Step 1: Configure a mirroring-based back-to-origin rule

  1. Go to the Buckets page and click the name of the target bucket.

  2. In the navigation pane on the left, choose Data Management > Mirroring-based Back-to-origin.

  3. On the Mirroring-based Back-to-origin page, click Create Rule.

  4. In the Create Rule panel, configure the parameters. Keep the default values for parameters that are not mentioned.

    Parameter

    Configuration

    Origin Fetch Type

    Select Mirror.

    Origin Fetch Condition

    Select Filename Prefix and enter examplefolder/.

    Origin URL

    In the first column (Protocol), select https. In the second column (Domain Name), enter example.com. Leave the third column (Path Prefix) empty. The path prefix is appended to the domain name to form the path part of the origin URL.

  5. Click OK.

Step 2: Verify the rule

  1. Access https://examplebucket.oss-cn-hangzhou.aliyuncs.com/examplefolder/example.txt.

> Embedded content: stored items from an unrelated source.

Relaxed surfaces of KNiCr4S8 (C2/m)

Miller indices refer to the conventional cell with roughly a = 17.6 Å, b = 3.4 Å, c = 8.5 Å, beta = 104.5°. A slab's termination, or an adsorbate's site, needn't be the most stable one. Unless it was free, the lattice is the bulk crystal's, which may come from another functional.

A (20-1) slab with H added as an adsorbate (32 Cr, 1 H, 8 K, 8 Ni and 64 S atoms, net moment 0.6 μB), relaxed in RPBE with the first 90 atoms held:
113
Lattice="7.0515 0 0 0 21.1813 0 0 0 29.7326" pbc="T T F"
K 1.761 10.555 7.015
K 0.001 21.146 7.015
S 0.004 7.857 7.61
S 3.522 7.86 7.617
S 1.758 18.447 7.61
S 5.292 18.45 7.616
S 3.53 4.579 7.828
S 7.048 4.573 7.825
S 1.766 15.164 7.825
S 5.284 15.169 7.828
Cr 1.764 6.286 7.889
Cr 5.288 6.291 7.881
Cr 3.526 16.882 7.88
Cr 7.05 16.876 7.888
S 1.765 1.811 9.046
S 5.287 1.808 9.047
S 3.527 12.399 9.047
S 7.049 12.401 9.046
Cr 1.762 4.115 9.586
Cr 5.29 4.113 9.585
Cr 0 14.706 9.586
Cr 3.524 14.703 9.585
S 1.763 6.549 10.11
S 5.288 6.549 10.104
Ni 3.527 8.082 10.066
Ni 7.05 8.08 10.065
S 1.762 9.652 10.104
S 5.289 9.653 10.083
S 3.526 17.14 10.103
S 7.051 17.139 10.11
Ni 1.764 18.671 10.065
Ni 5.287 18.672 10.065
S 0.001 20.242 10.104
S 3.525 20.244 10.083
Cr 0.001 1.501 10.606
Cr 3.525 1.475 10.59
Cr 1.761 12.092 10.606
Cr 5.29 12.065 10.59
S 0 3.809 11.161
S 3.526 3.792 11.155
S 1.762 14.399 11.161
S 5.288 14.383 11.155
S 1.763 0.975 12.348
S 5.289 0.975 12.345
S 0 11.566 12.348
S 3.525 11.566 12.345
S 3.527 8.201 12.387
S 7.05 8.201 12.388
Cr 5.29 9.785 12.434
S 1.765 18.791 12.387
S 5.287 18.792 12.387
Cr 3.524 20.375 12.434
Cr 1.761 9.787 12.453
Cr 0.001 20.377 12.452
K 1.763 5.532 13.616
K 5.289 5.532 13.616
K 0 16.123 13.616
K 3.525 16.123 13.616
Cr 1.764 1.28 14.798
Cr 5.287 1.278 14.78
S 0.002 2.863 14.846
S 3.524 2.864 14.845
Cr 3.527 11.869 14.78
Cr 7.05 11.871 14.798
S 1.761 13.454 14.846
S 5.29 13.455 14.845
S 1.763 10.09 14.888
S 5.288 10.09 14.885
S -0.001 20.68 14.888
S 3.526 20.68 14.885
S 0 7.273 16.077
S 3.526 7.256 16.071
S 5.288 17.847 16.071
S 1.763 17.863 16.078
Cr 3.527 9.564 16.627
Cr 7.05 9.59 16.643
Cr 1.764 20.181 16.643
Cr 5.287 20.155 16.627
S 1.764 1.412 17.15
S 5.288 1.413 17.129
S 1.763 4.515 17.129
S 5.289 4.516 17.122
S 3.526 12.004 17.129
S 7.051 12.002 17.15
S 0 15.106 17.129
S 3.525 15.107 17.123
Ni 0.001 2.983 17.167
Ni 3.525 2.985 17.168
Ni 1.762 13.574 17.167
Ni 5.289 13.575 17.168
Cr 1.807 6.957 17.619
Cr 5.244 6.954 17.618
Cr 3.526 17.542 17.646
Cr 7.051 17.54 17.647
S 5.289 9.248 18.199
S 1.763 9.251 18.197
S 0.003 19.841 18.183
S 3.524 19.845 18.188
S 0.003 6.429 19.33
Cr 3.525 15.375 19.346
Cr 1.838 4.655 19.403
Cr 5.214 4.664 19.398
S 3.522 6.474 19.41
Cr 0 15.372 19.353
S 1.759 17.08 19.405
S 5.292 17.088 19.407
S 1.764 13.809 19.638
S 7.047 3.208 19.738
S 5.287 13.814 19.654
S 3.53 3.19 19.922
K 5.323 0.469 20.217
K 3.529 11.176 20.191
H 0.005 7.375 20.302

A (20-1) slab with H added as an adsorbate (32 Cr, 1 H, 8 K, 8 Ni and 64 S atoms, net moment 0.9 μB), relaxed in RPBE with the first 90 atoms held:
113
Lattice="7.0515 0 0 0 21.1813 0 0 0 29.7326" pbc="T T F"
K 1.761 10.555 7.015
K 0.001 21.146 7.015
S 0.004 7.857 7.61
S 3.522 7.86 7.617
S 1.758 18.447 7.61
S 5.292 18.45 7.616
S 3.53 4.579 7.828
S 7.048 4.573 7.825
S 1.766 15.164 7.825
S 5.284 15.169 7.828
Cr 1.764 6.286 7.889
Cr 5.288 6.291 7.881
Cr 3.526 16.882 7.88
Cr 7.05 16.876 7.888
S 1.765 1.811 9.046
S 5.287 1.808 9.047
S 3.527 12.399 9.047
S 7.049 12.401 9.046
Cr 1.762 4.115 9.586
Cr 5.29 4.113 9.585
Cr 0 14.706 9.586
Cr 3.524 14.703 9.585
S 1.763 6.549 10.11
S 5.288 6.549 10.104
Ni 3.527 8.082 10.066
Ni 7.05 8.08 10.065
S 1.762 9.652 10.104
S 5.289 9.653 10.083
S 3.526 17.14 10.103
S 7.051 17.139 10.11
Ni 1.764 18.671 10.065
Ni 5.287 18.672 10.065
S 0.001 20.242 10.104
S 3.525 20.244 10.083
Cr 0.001 1.501 10.606
Cr 3.525 1.475 10.59
Cr 1.761 12.092 10.606
Cr 5.29 12.065 10.59
S 0 3.809 11.161
S 3.526 3.792 11.155
S 1.762 14.399 11.161
S 5.288 14.383 11.155
S 1.763 0.975 12.348
S 5.289 0.975 12.345
S 0 11.566 12.348
S 3.525 11.566 12.345
S 3.527 8.201 12.387
S 7.05 8.201 12.388
Cr 5.29 9.785 12.434
S 1.765 18.791 12.387
S 5.287 18.792 12.387
Cr 3.524 20.375 12.434
Cr 1.761 9.787 12.453
Cr 0.001 20.377 12.452
K 1.763 5.532 13.616
K 5.289 5.532 13.616
K 0 16.123 13.616
K 3.525 16.123 13.616
Cr 1.764 1.28 14.798
Cr 5.287 1.278 14.78
S 0.002 2.863 14.846
S 3.524 2.864 14.845
Cr 3.527 11.869 14.78
Cr 7.05 11.871 14.798
S 1.761 13.454 14.846
S 5.29 13.455 14.845
S 1.763 10.09 14.888
S 5.288 10.09 14.885
S -0.001 20.68 14.888
S 3.526 20.68 14.885
S 0 7.273 16.077
S 3.526 7.256 16.071
S 5.288 17.847 16.071
S 1.763 17.863 16.078
Cr 3.527 9.564 16.627
Cr 7.05 9.59 16.643
Cr 1.764 20.181 16.643
Cr 5.287 20.155 16.627
S 1.764 1.412 17.15
S 5.288 1.413 17.129
S 1.763 4.515 17.129
S 5.289 4.516 17.122
S 3.526 12.004 17.129
S 7.051 12.002 17.15
S 0 15.106 17.129
S 3.525 15.107 17.123
Ni 0.001 2.983 17.167
Ni 3.525 2.985 17.168
Ni 1.762 13.574 17.167
Ni 5.289 13.575 17.168
Cr 1.763 6.946 17.647
Cr 5.288 6.951 17.647
Cr 3.538 17.538 17.629
Cr 7.039 17.539 17.63
S 1.759 9.248 18.183
S 5.289 9.256 18.19
S 0.004 19.839 18.188
S 3.522 19.837 18.19
Cr 5.289 4.779 19.346
Cr 1.763 4.774 19.354
S 0.004 6.485 19.406
S 3.522 6.491 19.409
Cr 0.034 15.381 19.378
Cr 3.5 15.385 19.371
S 1.763 17.033 19.395
S 5.295 17.071 19.388
S 3.529 3.211 19.636
S 7.048 3.207 19.623
S 1.772 13.84 19.76
K 5.286 0.528 20.207
K 3.448 11.074 20.211
S 5.29 13.956 20.427
H 5.249 14.642 21.601

A (20-1) slab with OH added as an adsorbate (32 Cr, 1 H, 8 K, 8 Ni, 1 O and 64 S atoms, net moment 0.5 μB), relaxed in RPBE with the first 90 atoms held:
114
Lattice="7.0515 0 0 0 21.1813 0 0 0 29.7326" pbc="T T F"
K 1.761 10.555 7.015
K 0.001 21.146 7.015
S 0.004 7.857 7.61
S 3.522 7.86 7.617
S 1.758 18.447 7.61
S 5.292 18.45 7.616
S 3.53 4.579 7.828
S 7.048 4.573 7.825
S 1.766 15.164 7.825
S 5.284 15.169 7.828
Cr 1.764 6.286 7.889
Cr 5.288 6.291 7.881
Cr 3.526 16.882 7.88
Cr 7.05 16.876 7.888
S 1.765 1.811 9.046
S 5.287 1.808 9.047
S 3.527 12.399 9.047
S 7.049 12.401 9.046
Cr 1.762 4.115 9.586
Cr 5.29 4.113 9.585
Cr 0 14.706 9.586
Cr 3.524 14.703 9.585
S 1.763 6.549 10.11
S 5.288 6.549 10.104
Ni 3.527 8.082 10.066
Ni 7.05 8.08 10.065
S 1.762 9.652 10.104
S 5.289 9.653 10.083
S 3.526 17.14 10.103
S 7.051 17.139 10.11
Ni 1.764 18.671 10.065
Ni 5.287 18.672 10.065
S 0.001 20.242 10.104
S 3.525 20.244 10.083
Cr 0.001 1.501 10.606
Cr 3.525 1.475 10.59
Cr 1.761 12.092 10.606
Cr 5.29 12.065 10.59
S 0 3.809 11.161
S 3.526 3.792 11.155
S 1.762 14.399 11.161
S 5.288 14.383 11.155
S 1.763 0.975 12.348
S 5.289 0.975 12.345
S 0 11.566 12.348
S 3.525 11.566 12.345
S 3.527 8.201 12.387
S 7.05 8.201 12.388
Cr 5.29 9.785 12.434
S 1.765 18.791 12.387
S 5.287 18.792 12.387
Cr 3.524 20.375 12.434
Cr 1.761 9.787 12.453
Cr 0.001 20.377 12.452
K 1.763 5.532 13.616
K 5.289 5.532 13.616
K 0 16.123 13.616
K 3.525 16.123 13.616
Cr 1.764 1.28 14.798
Cr 5.287 1.278 14.78
S 0.002 2.863 14.846
S 3.524 2.864 14.845
Cr 3.527 11.869 14.78
Cr 7.05 11.871 14.798
S 1.761 13.454 14.846
S 5.29 13.455 14.845
S 1.763 10.09 14.888
S 5.288 10.09 14.885
S -0.001 20.68 14.888
S 3.526 20.68 14.885
S 0 7.273 16.077
S 3.526 7.256 16.071
S 5.288 17.847 16.071
S 1.763 17.863 16.078
Cr 3.527 9.564 16.627
Cr 7.05 9.59 16.643
Cr 1.764 20.181 16.643
Cr 5.287 20.155 16.627
S 1.764 1.412 17.15
S 5.288 1.413 17.129
S 1.763 4.515 17.129
S 5.289 4.516 17.122
S 3.526 12.004 17.129
S 7.051 12.002 17.15
S 0 15.106 17.129
S 3.525 15.107 17.123
Ni 0.001 2.983 17.167
Ni 3.525 2.985 17.168
Ni 1.762 13.574 17.167
Ni 5.289 13.575 17.168
Cr 3.527 17.541 17.649
Cr 7.05 17.544 17.65
Cr 5.287 6.901 17.666
Cr 1.764 6.967 17.65
S 5.29 9.234 18.182
S 1.761 9.27 18.181
S 3.525 19.848 18.187
S 0 19.851 18.186
Cr 1.771 4.791 19.336
Cr 3.525 15.369 19.346
S 0.049 6.517 19.405
S 3.47 6.531 19.376
Cr 0.002 15.363 19.354
S 1.759 17.077 19.404
S 5.293 17.082 19.407
S 0.021 3.18 19.479
S 3.503 3.176 19.493
Cr 5.297 4.773 19.56
S 1.768 13.793 19.614
S 5.284 13.797 19.619
K 3.544 11.07 20.232
K 5.285 0.557 20.273
O 5.271 4.801 21.434
H 5.892 5.462 21.786

A (20-1) slab (32 Cr, 8 K, 8 Ni and 64 S atoms), relaxed in RPBE with the first 90 atoms held:
112
Lattice="7.0515 0 0 0 21.1813 0 0 0 29.7326" pbc="T T F"
K 1.761 10.555 7.015
K 0.001 21.146 7.015
S 0.004 7.857 7.61
S 3.522 7.86 7.617
S 1.758 18.447 7.61
S 5.292 18.45 7.616
S 3.53 4.579 7.828
S 7.048 4.573 7.825
S 1.766 15.164 7.825
S 5.284 15.169 7.828
Cr 1.764 6.286 7.889
Cr 5.288 6.291 7.881
Cr 3.526 16.882 7.88
Cr 7.05 16.876 7.888
S 1.765 1.811 9.046
S 5.287 1.808 9.047
S 3.527 12.399 9.047
S 7.049 12.401 9.046
Cr 1.762 4.115 9.586
Cr 5.29 4.113 9.585
Cr 0 14.706 9.586
Cr 3.524 14.703 9.585
S 1.763 6.549 10.11
S 5.288 6.549 10.104
Ni 3.527 8.082 10.066
Ni 7.05 8.08 10.065
S 1.762 9.652 10.104
S 5.289 9.653 10.083
S 3.526 17.14 10.103
S 7.051 17.139 10.11
Ni 1.764 18.671 10.065
Ni 5.287 18.672 10.065
S 0.001 20.242 10.104
S 3.525 20.244 10.083
Cr 0.001 1.501 10.606
Cr 3.525 1.475 10.59
Cr 1.761 12.092 10.606
Cr 5.29 12.065 10.59
S 0 3.809 11.161
S 3.526 3.792 11.155
S 1.762 14.399 11.161
S 5.288 14.383 11.155
S 1.763 0.975 12.348
S 5.289 0.975 12.345
S 0 11.566 12.348
S 3.525 11.566 12.345
S 3.527 8.201 12.387
S 7.05 8.201 12.388
Cr 5.29 9.785 12.434
S 1.765 18.791 12.387
S 5.287 18.792 12.387
Cr 3.524 20.375 12.434
Cr 1.761 9.787 12.453
Cr 0.001 20.377 12.452
K 1.763 5.532 13.616
K 5.289 5.532 13.616
K 0 16.123 13.616
K 3.525 16.123 13.616
Cr 1.764 1.28 14.798
Cr 5.287 1.278 14.78
S 0.002 2.863 14.846
S 3.524 2.864 14.845
Cr 3.527 11.869 14.78
Cr 7.05 11.871 14.798
S 1.761 13.454 14.846
S 5.29 13.455 14.845
S 1.763 10.09 14.888
S 5.288 10.09 14.885
S -0.001 20.68 14.888
S 3.526 20.68 14.885
S 0 7.273 16.077
S 3.526 7.256 16.071
S 5.288 17.847 16.071
S 1.763 17.863 16.078
Cr 3.527 9.564 16.627
Cr 7.05 9.59 16.643
Cr 1.764 20.181 16.643
Cr 5.287 20.155 16.627
S 1.764 1.412 17.15
S 5.288 1.413 17.129
S 1.763 4.515 17.129
S 5.289 4.516 17.122
S 3.526 12.004 17.129
S 7.051 12.002 17.15
S 0 15.106 17.129
S 3.525 15.107 17.123
Ni 0.001 2.983 17.167
Ni 3.525 2.985 17.168
Ni 1.762 13.574 17.167
Ni 5.289 13.575 17.168
Cr 5.288 6.948 17.647
Cr 1.764 6.952 17.649
Cr 3.526 17.539 17.647
Cr 7.05 17.541 17.649
S 1.761 9.256 18.186
S 5.29 9.253 18.187
S 0.001 19.847 18.185
S 3.524 19.844 18.187
Cr 5.29 4.78 19.346
Cr 3.524 15.369 19.346
Cr 1.762 4.775 19.354
S 0.004 6.487 19.406
S 3.522 6.494 19.408
Cr 0 15.363 19.354
S 1.758 17.077 19.404
S 5.292 17.083 19.407
S 3.53 3.212 19.63
S 7.048 3.207 19.618
S 1.766 13.797 19.623
S 5.284 13.801 19.633
K 5.286 0.508 20.219
K 3.528 11.103 20.22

  2. If the examplefolder/example.txt object does not exist in examplebucket, OSS sends a request to https://example.com/examplefolder/example.txt for the object.

  3. After fetching the object, OSS renames it to examplefolder/example.txt, saves it to examplebucket, and returns the object to the requester.

Replace a directory and verify file integrity during origin fetch

In some scenarios, the directory structure in OSS differs from that of the origin server. You may also need to ensure the integrity of objects fetched from the origin server. This scenario shows how to map directories and use MD5 validation to ensure reliable object transfer during an origin fetch:

  • When a requester accesses an object that does not exist in the examplefolder directory of bucket-01 in the China (Hangzhou) region, the object can be fetched from the destfolder directory of the https://example.com site.

  • The MD5 hash of the fetched object must be verified. Objects with a mismatched MD5 hash are not saved in bucket-01.

Step 1: Configure a mirroring-based back-to-origin rule

  1. Go to the Buckets page and click the name of the target bucket.

  2. In the navigation pane on the left, choose Data Management > Mirroring-based Back-to-origin.

  3. On the Mirroring-based Back-to-origin page, click Create Rule.

  4. In the Create Rule panel, configure the required parameters as described in the following table. Keep the default configurations for other parameters.

    Parameter

    Configuration

    Origin Fetch Type

    Select Mirror.

    Origin Fetch Condition

    Select Filename Prefix and set it to examplefolder/.

    Replace Or Truncate Prefix

    Select Enable Prefix Replacement Or Truncation and set it to destfolder/.

    Note

    This option appears only after you set Filename Prefix in the Origin Fetch Condition section.

    Origin URL

    Set the first column to https, the second column to example.com, and leave the third column empty.

    Check MD5

    Select Enable MD5 Check. When the response to the back-to-origin request contains the Content-MD5 field, OSS checks whether the MD5 hash of the fetched file matches the value of the Content-MD5 field.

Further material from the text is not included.